HELSINKI — Chinese launch startup Orienspace successfully conducted its second launch late Friday, with a Gravity-1 solid rocket lifting off from a barge in the Yellow Sea.

The second Gravity-1 rocket lifted off at 10:20 p.m. Eastern, Oct. 10 (0220 UTC Oct. 11) from a barge off the coast of Haiyang, Shandong Province, supported by the Haiyang Oriental Spaceport. The rocket climbed into cloudy skies, with exhaust and debris billowing off the specially converted barge.

The launch carried three satellites into near-polar orbits: the Jilin-1 Wideband 02B07 Earth observation satellite for Changguang Satellite Technology (CGST), and the Shutian Yuxing-01 and Shutian Yuxing-02 satellites developed by Geespace, the space arm of automaker Geely. 

The Jilin-1 satellite is described as a high-resolution, ultra-wide optical remote-sensing satellite, capable of providing imagery with 0.5-meter resolution and a 150-km swath width. The satellite has already delivered high resolution imagery of a high latitude area of Russia. The two Shutian Yuxing satellites are based on Geespace’s GSP50 50-kilogram-class general purpose platform.

The launch is only the second orbital mission for Orienspace, founded in 2020, following the January 2024 debut flight of the Gravity-1. The company says the rocket underwent multiple internal upgrades along with improved quality stability, production consistency and reliability. Orienspace also provided an official company livestream of the mission, which is uncommon for Chinese launches.

The bulky Gravity-1 rocket consists of three stages and four boosters. It has the capability to loft around 6,500 kg of payload to low Earth orbit (LEO), or 3,700 kg to 700-km sun-synchronous orbit (SSO), when using a kerosene-liquid oxygen third stage.

Geespace last month completed the 64-satellite first phase of an Internet of Things constellation with the launch of a Jielong-3 rocket, also from the Haiyang Oriental Spaceport.

Orienspace says the successful second launch further validated its reliability and capacity for sea-based, multi-satellite constellation deployments. The company is one of a plethora of commercial launch startups aiming to secure contracts to launch satellites for China’s megaconstellation projects, namely Guowang and Qianfan, or Thousand Sails.

The company raised between $27 million and $124 million in B-round funding in August to further support its ambitions, namely the liquid propellant Gravity-2 launcher, which could have its test flight before the end of the year. There has since been a boom in funding Chinese commercial launch companies, including record rounds for Galactic Energy and Space Pioneer.
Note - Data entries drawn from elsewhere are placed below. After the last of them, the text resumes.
DFT results

| compound | space group | case | functional | remark | result | observed |
|---|---|---|---|---|---|---|
| monoclinic HfTaS₂Se₂ | C2/m, No. 12 | P(S), 1-in-12 replacement | HSE06+D3(BJ) | - | substitutional energy 1.6 eV | - |
| monoclinic Ge₃SSeTe(010) surface | Cm, No. 8 | thickness t = 7.9 Å | DFT (LDA) | doubtful: it includes the strain energy of another functional's geometry | γ_surf 0.4 J/m^2 | - |
| Mg4ZrZn5 | P4/mmm | - | r2SCAN+D3(BJ) | doubtful: it includes the strain energy of another functional's geometry | heat of formation -0.1 eV per atom | - |
| rhombohedral Pd₂AgSn₄(101̄1) surface | R3̄m, No. 166 | thickness t = 7.5 Å | DFT-r2SCAN | - | workfunction 4.4 eV | - |
| orthorhombic ThTlAuSeS₂ | Cmcm, No. 63 | - | TM | doubtful | CBM effective mass 0.82 m_e | - |
| Co2Pt | I4/mmm | neutral Co vacancy, 27-atom cell, Pt-rich | SevenNet-0 (machine-learned potential) | - | formation energy E_f 0.7 eV | - |
| monoclinic Sn₃Ge₄(001) surface | C2/m, No. 12 | H-capped slab of thickness 12.8 Å | DFT-PBEsol | - | γ (relative to bulk and molecular H₂) 0.465 J/m^2 | - |
| Sc2Cu2In | P4/mbm | (101) surface, 12.3 Å film | DFT-r2SCAN | - | DOS near E_F (about ±0.2 eV) 0.746 states/eV per atom | - |
| tetragonal YPtZnAl₂ | I4mm, No. 107 | - | DFT-PBEsol | - | lowest optical phonon frequency at Γ (imaginary shown as negative) 85.48 1/cm | - |
| orthorhombic Ru₃RhAl₈ | Immm, No. 71 | - | SevenNet-l3i5 (machine-learned potential) | - | mean atomic volume 14 A^3/atom | - |
| tetragonal Mn₂Fe₃Ni₃ | P4mm, No. 99 | Pd(Ni) (next to 4 Fe, 4 Mn and 4 Ni), 1-in-12 replacement | PET-OMat-S (machine-learned potential) | - | substitutional energy 0.1 eV | - |
| Au3Cu | Pm-3m | (311) surface, 7.2 Å film | WC | doubtful: it includes the strain energy of another functional's geometry | γ_surf 1.6 J/m^2 | - |
| trigonal Co₃AuSn₂(101̄0) surface | P3̄m1, No. 164 | thickness t = 7.5 Å | r2SCAN+rVV10 | - | workfunction 4.7 eV | - |
| trigonal PbMn₂Cl₆(101̄1) surface | P3̄1m, No. 162 | thickness t = 12.4 Å | DFT-HSE06 | - | computed energy gap 4.1 eV | - |
| monoclinic V₃Si₅Ge | C2, No. 5 | - | DFT-PBEsol | - | heat of formation -0.5 eV per atom | - |
| B1 AlN | - | Ge(N), 1-in-27 replacement | DFT-PBEsol | doubtful | net μ_spin per cell 0.407 μ_B; largest local magnetic moment (spin contribution) 0.066 μ_B | - |
| monoclinic Ge₆SSeTe₄ | Pm, No. 6 | V(Ge)× (next to 2 S, 2 Se and 2 Te), 24-atom cell, μ_i = μ_i(pure element) | PET-OMAD-S (machine-learned potential) | - | formation energy E_f 0.0 eV | - |
| tetragonal VNi₅In | P4/mmm, No. 123 | In(V)×, 28 atoms/cell | DFT-r2SCAN | - | average outward movement of the atoms coordinating the defect site 0.086 angstrom; largest displacement of a host atom 0.096 angstrom | - |
| monoclinic Cd₃AlGa₂As₃Se₃ | Cm, No. 8 | - | DFT-HSE06 | - | harmonic average of the effective mass of holes over crystal directions 0.183 m_e; E_mix (ref. CdAlAsSe and CdGaAsSe, both R3m) 0.938 meV per atom | - |
| CdZnSSe | Pmn21 | (100) surface, 6.1 Å film | DFT-HSE06 | - | computed minimum vertical band gap 3.027 eV | Cd0.5Zn0.5S0.5Se0.5 (wurtzite, P63mc): band gap 2.45 eV (film, 300 K, optical transmission) |
| trigonal VInSbF₆ | P3, No. 143 | Vac(F)× (2-fold site), 27 atoms/cell | DFT-HSE06 | - | computed largest energy gap near the Fermi level 1.431 eV; computed HOMO-LUMO energy gap ΔE_HL 0.156 eV; net μ_spin per cell 8 μ_B; largest local magnetic moment (spin contribution) 2.376 μ_B | - |
| orthorhombic In₅Al | Fmmm, No. 69 | Ge(Al), 1-in-4 replacement | N12 | doubtful: it includes the strain energy of another functional's geometry | substitutional energy 0.0 eV | - |
| orthorhombic NbW₃ | Immm, No. 71 | - | DFT-HSE06 | - | computed energy gap 0.0 eV | - |
| rhombohedral Pt₂Cu₃Al₂ | R3m, No. 160 | V(Al)× (next to 6 Al and 6 Cu), 28 atoms/cell | DFT-PBEsol | - | DOS near E_F (about ±0.4 eV) 0.417 states/eV per atom | - |
| rhombohedral Sr₂PdAl(112̄0) surface | R3m, No. 160 | thickness t = 4.4 Å | DFT-PBEsol | - | γ_surf 0.6 J/m^2 | - |
| monoclinic In₃Ga₅Al₂P₆As₄ | C2, No. 5 | - | DFT-HSE06 | - | D_calc 4.476 g/cm3; mean distance to the closest neighbouring atom 2.430 angstrom; a-axis lattice constant 5.668 angstrom; cell parameter along the b axis 28.46 angstrom; length of lattice vector c 5.668 angstrom; cell angle beta (conventional cell) 90.08 ° | - |
| CsCl-type FeSi | - | Ir(Si), 1-in-16 replacement | DFT-PBEsol | - | DOS near E_F (about ±0.4 eV) 0.612 states/eV per atom | - |
| monoclinic Sr₆SeTe₅(010) surface | C2/m, No. 12 | thickness t = 20.8 Å | DFT-r2SCAN | - | γ_surf 0.6 J/m^2 | - |
| triclinic Ge₈SnSe₇ | P1, No. 1 | well-separated dopants | r2SCAN+rVV10 | doubtful | pair interaction energy (negative = attractive) -0.211 eV | - |
| tetragonal Sc₃Ru₂Cu(110) surface | P4/mmm, No. 123 | thickness t = 6.8 Å | DFT-r2SCAN | doubtful | DOS near E_F (about ±0.2 eV) 0.842 states/eV per atom | - |
| Mg₂HfZn₃ | - | (101) slab, around 12 Å thick, {310} surface in the parent cubic setting, substitutional In on the outermost Mg sites | DFT-r2SCAN | - | DOS near E_F (about ±0.2 eV) 0.506 states/eV per atom | - |
| monoclinic PbCdSn₂Te₄(010) surface | C2/m, No. 12 | thickness t = 6.6 Å | r2SCAN+rVV10 | doubtful | workfunction 4.5 eV | - |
Formula; Symmetry; Functional; Result
Pb3ZrHf2O9; Amm2; DFT-PBEsol; "volumetric mass density 9.418 g/cm³; nearest-neighbor distance averaged over all atoms 2.097 Å; unit-cell parameter a 4.109 Å; b 17.50 Å; c-axis length 5.952 Å; average distance from Hf to its 5 nearest neighbors 2.064 Å"
Pt6Se5STe6; P31m; r2SCAN+D3(BJ); V/N 22.2 A^3/atom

{"formula": "CCCHCHCHCHCHO* dissociation to CHCHCHCHCHCC* + O* at the (111) surface of copper", "xc": "rev-vdW-DF2", "transition-state C–O bond length for the bond being broken [Å]": 1.96, "magnitude of the TS imaginary frequency with the slab atoms held fixed [1/cm]": 346, "net Bader charge of the adsorbate at the transition state [e]": -1.41, "zero-point energy contribution to the forward activation barrier [eV]": -0.06}
{"formula": "HCOO* dissociation to HCO* + O* at the (111) surface of molybdenum", "xc": "rev-vdW-DF2", "transition-state C–O bond length for the bond being broken [Å]": 1.87, "magnitude of the TS imaginary frequency with the slab atoms held fixed [1/cm]": 259, "net Bader charge of the adsorbate at the transition state [e]": -1.48, "zero-point energy contribution to the forward activation barrier [eV]": -0.10}
{"formula": "CF3C(O)2CC(CF3)O* dissociation to CF3C(O)CC(CF3)O* + O* at the (211) surface of rhodium", "xc": "rev-vdW-DF2", "transition-state C–O bond length for the bond being broken [Å]": 1.86, "magnitude of the TS imaginary frequency with the slab atoms held fixed [1/cm]": 322, "net Bader charge of the adsorbate at the transition state [e]": -1.64, "zero-point energy contribution to the forward activation barrier [eV]": -0.05}
{"formula": "CH3OH* fragmentation step giving CH3* + OH* on a NiAl(110) slab with an Al/Ni mixed termination", "xc": "rev-vdW-DF2", "remark": "a structure isn't fully relaxed", "transition-state C–O bond length for the bond being broken [Å]": 2.42, "magnitude of the TS imaginary frequency with the slab atoms held fixed [1/cm]": 202, "net Bader charge of the adsorbate at the transition state [e]": -0.82, "zero-point energy contribution to the forward activation barrier [eV]": -0.20}
{"formula": "CHOH(a) → CH(a) + OH(a) on the cobalt (0001) surface", "xc": "rev-vdW-DF2", "transition-state C–O bond length for the bond being broken [Å]": 1.95, "magnitude of the TS imaginary frequency with the slab atoms held fixed [1/cm]": 326, "net Bader charge of the adsorbate at the transition state [e]": -0.68, "zero-point energy contribution to the forward activation barrier [eV]": -0.03}
{"formula": "CH3CH(CH3)O_ad → CH3CHCH3_ad + O_ad on Al-terminated γ-TiAl (110)", "xc": "rev-vdW-DF2", "transition-state C–O bond length for the bond being broken [Å]": 2.13, "magnitude of the TS imaginary frequency with the slab atoms held fixed [1/cm]": 256, "net Bader charge of the adsorbate at the transition state [e]": -1.31, "zero-point energy contribution to the forward activation barrier [eV]": -0.13}
{"formula": "acac* → CH3CCHC(CH3)O* + O* on Co/Si-terminated CoSi(100)", "case": "acac: acetylacetonate", "xc": "rev-vdW-DF2", "remark": "the barrier may be too low, as DFT didn't follow the whole path", "transition-state C–O bond length for the bond being broken [Å]": 2.10, "magnitude of the TS imaginary frequency with the slab atoms held fixed [1/cm]": 154, "net Bader charge of the adsorbate at the transition state [e]": -2.15, "zero-point energy contribution to the forward activation barrier [eV]": -0.05}
{"formula": "decomposition of CO2* into CO* and O* over the Mo/Si-terminated (110) facet of MoSi2 in its tetragonal phase", "xc": "rev-vdW-DF2", "transition-state C–O bond length for the bond being broken [Å]": 2.19, "magnitude of the TS imaginary frequency with the slab atoms held fixed [1/cm]": 38, "net Bader charge of the adsorbate at the transition state [e]": -2.18, "zero-point energy contribution to the forward activation barrier [eV]": -0.05}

DFT results

Calculations on Fe8N (I4/mmm) (double counting: fixed, kelvin: 600) with PBEsol+DMFT at 600 K with a fixed double counting yield a magnetic-ion contribution to the states at the poorer edge of the DMFT gap (0 if there is no gap or a wide band sets it) of 0.0 % and a mean persistent Fe moment (DMFT) of 1.8 μ_B.
Calculations on B2CoHfO6 (R-3) (double counting: following, kelvin: 1200) with PBEsol+DMFT at 1200 K yield a magnetic-ion contribution to the states at the poorer edge of the DMFT gap (0 if there is no gap or a wide band sets it) of 5 %.
Calculations on Na3NiO3 (Cmc2_1) (double counting: following, kelvin: 600) with PBEsol+DMFT at 600 K yield a magnetic-ion contribution to the states at the poorer edge of the DMFT gap (0 if there is no gap or a wide band sets it) of 69 %.
Calculations on CrGe2O6 (P4_2/mnm) (double counting: following, kelvin: 1200) with PBEsol+DMFT at 1200 K yield a magnetic-ion contribution to the states at the poorer edge of the DMFT gap (0 if there is no gap or a wide band sets it) of 74 %.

Computed values

crystal  space group  theory  elastic stiffness c13 [GPa]  elastic stiffness c33 [GPa]  elastic stiffness c44 [GPa]  ν_H  longitudinal wave velocity of the polycrystalline aggregate [km s⁻¹]  polycrystalline transverse sound velocity [km s⁻¹]
SrPbSe2  R-3m  PBEsol  38.17  74.95  41.55  0.263  3.668  2.079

DFT results

Q: What does HSE give for an yttrium-for-hafnium substitution next to a missing oxygen atom in monoclinic HfO2 (charge 0, spin 1/2, on the O site with 3 Hf at a mean 2.08 Å, about C1 symmetry, nucleus: Hf with 6 O at 2.03 to 2.22 Å, with the most spin) (remark: hardly checked against measurements for such a metal; the orbital term is left out, and may be large; the isotropic part lacks core polarization)?
A: The principal component of A(¹⁷⁷Hf) with the smallest absolute value is 156 MHz, the intermediate-magnitude principal value of the ¹⁷⁷Hf hyperfine tensor is 161 MHz and the largest-magnitude principal value of the ¹⁷⁷Hf hyperfine tensor is 201 MHz.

Computed values

At the r2SCAN meta-GGA level, rock-salt ScS (space group Fm-3m) shows a density of 3.61 g/cm³, an energy above competing phases of 15 meV/atom and a states at Fermi level of 0.51 per eV per atom. Experimentally, it has a density of 3.59 g/cm³ (pycnometry).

Simulation summary

tetragonal Nb₂MnFe [#123] by LAK => density of states within about 0.2 eV of the Fermi level 0.649 states/eV per atom, spin polarisation near the Fermi level 38.65 %, largest spin moment on one atom 2.490 μB
rhombohedral GaScO₃ [#167] by r²SCAN => elastic constant C13 92.49 GPa, elastic constant C33 187.9 GPa, elastic constant C44 70.57 GPa, Poisson's ratio (Hill average) 0.296, longitudinal speed of sound in a polycrystal 7.477 km/s, transverse speed of sound in a polycrystal 4.027 km/s
Ga4Al3As7 [Cm], Cm order with 48% unlike pairs by MACE-MPA-0 (machine-learned potential) => volume 23.5 Å³/atom
orthorhombic Ga₃PAsSb [#44] by PET-OMAD-S+D3(BJ) (machine-learned potential) => elastic Debye temperature 301.7 K
MgZn2SeTe2 [P3m1] by PET-MAD-S 1.6 (machine-learned potential) => lowest optical phonon at the zone centre (negative if imaginary) 42.82 cm⁻¹
rhombohedral Li₂IrFeO₄ [#166], at 3 GPa by MACE-MPA-0 (machine-learned potential) => volume 9.7 Å³/atom
hexagonal AgCu₄In [#187] by MACE-MPA-0 (machine-learned potential) => elastic constant C11 66.68 GPa, elastic constant C12 207.5 GPa, elastic constant C13 43.20 GPa, elastic constant C33 220.3 GPa, elastic constant C44 7.96 GPa
hexagonal ordered PdSe₀.₅Te₀.₅ [#187] by PBE => volume 20.4 Å³/atom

When the gas-phase dissociative electron attachment e⁻ + Mo(MeCp)(CO)2(NO) → Mo(MeCp)(CO)(NO)⁻ + CO is calculated with ωB97M-V//ωB97X-D3(BJ) (remark: not checked against measurements), the thermochemical threshold at 0 K is 0.57 eV.
We ran r2SCAN on r2SCAN+rVV10 geometries on a surface O atom (bonded to 2 Al, and to B of the adsorbate; accepting an H bond from O; 0.1 Å above the adsorbate-free surface's top heavy atom) beside the adsorbed product of the step O-H* + B2H6 → O-B2H5* + H2 on hydroxylated α-Al₂O₃(0001) (15.3 bridging OH/nm²) (adsorption density 0.73 nm⁻²) (remark: the product may have lower forms) and found that its Bader charge on O in the ground state is -1.61 e and its Q_Bader of O (final state, incl. core-hole charge) is -0.94 e.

Formula	Space group	System	Functional	Remark	Result	experiment
SrCaZr2O6	P4/mmm, no. 123	-	PBE	-	me* 0.50 m_e	-
HgF2	P4_2/mnm, no. 136	-	PBE0	-	calculated Eg (direct) 3.818 eV	-
NiAs-type CrTe	-	ε_biax = +1.2% in the (11-20) plane	PBE	-	average DOS within approximately ±0.2 eV of the Fermi level 0.701 states/eV per atom; degree of spin polarisation around EF 38.32 %; max. atomic spin moment ms 3.310 μ_B	unstrained CrTe (NiAs type, P63/mmc): ordered moment = 2.45 μB (for Cr)
ordered GaP0.5As0.5	P3m1, no. 156	-	PBE+D4	-	average volume per atom 21.5 A^3/atom	-
hexagonal BN	-	uniaxial strain ε = +2% along [11-20]	LDA	-	energy relative to the unstrained structure 9.087 meV atom⁻¹; σ_uniaxial (tensile > 0) 16.49 GPa	-
TiO2(B)	-	-	AM05	-	average volume per atom 11.9 A^3/atom	TiO2 (P42/mnm): volume = 10.39 Å³/atom (300 K, diffraction)
LaY2	P-6m2	-1.2% uniaxial strain along [11-20]	PBEsol	-	c 17.28 Å; crystal density 5.449 g/cm3; mean nearest-neighbour (NN) spacing 3.516 Å; shortest bond length from Y to its first coordination sphere 3.466 Å; d_max from Y to its first coordination shell 3.605 Å; mean transverse normal strain 0.298 %	-
SrLa4HgSe8	I-4	-	PBE+D3(BJ)	-	me* 0.20 m_e	-
LaNdH6	R-3m, no. 166	-	PBEsol	-	calculated band gap 0.00 eV	-
Ga5P2Bi3	Imm2, no. 44	-	PBE	-	d_max from Bi to its first coordination shell 2.796 Å	-
PbWS3Se	P3m1, no. 156	at 3 gigapascals	rev-vdW-DF2	-	average DOS within approximately ±0.2 eV of the Fermi level 0.615 states/eV per atom	-
HfNbAlC	P-6m2, no. 187	-	SCAN	doubtful: it includes the strain energy of another functional's geometry	energy per atom referenced to the P-3m1 atomic arrangement 4.069 meV atom⁻¹	-
AgRu	P-6m2	-	PET-OMat-S (machine-learned potential)	-	heat of formation 0.57 eV atom⁻¹	-
In2AlSb3	I-4m2, no. 119	-	PBE	-	average volume per atom 34.3 A^3/atom	-
VS2	-	sheet, -2.4% biaxial strain in its plane	PW91	-	avg. in-plane σ2D (tension > 0) -2.899 N/m	-
Hg2BiCl	R3m	-	PBE	-	a 4.977 Å; c 21.46 Å; crystal density 6.987 g/cm3; mean nearest-neighbour (NN) spacing 2.889 Å	-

The reusable Gravity-2 is a 70 meters tall, two-stage reusable kerosene-liquid oxygen propellant rocket with a core diameter of 4.2 meters and a 5.2-meter-wide payload fairing. The company performed a first stage static fire test in July.

According to earlier statements, the Gravity-2 (if powered by nine Yuanli-85 engines as originally planned) can carry 21,500 kg to LEO or 15,000 kg to 500-km SSO. A variant with solid side boosters would be capable of sending 29,000 kg to LEO or around 20,000 kg to SSO. Gravity-2 is just one of a number of new commercial rockets targeting debut flights before the end of the year.

Friday’s launch was China’s 60th orbital launch attempt of 2025, which includes a single failure. The next activity is expected to be a Long March 8A and Long March 12 launches from the commercial spaceport on Hainan island. China is expected to close out the year with further hardware tests related to its crewed lunar program and debut flights of new and potentially reusable launch vehicles from both state-owned and commercial launch service providers.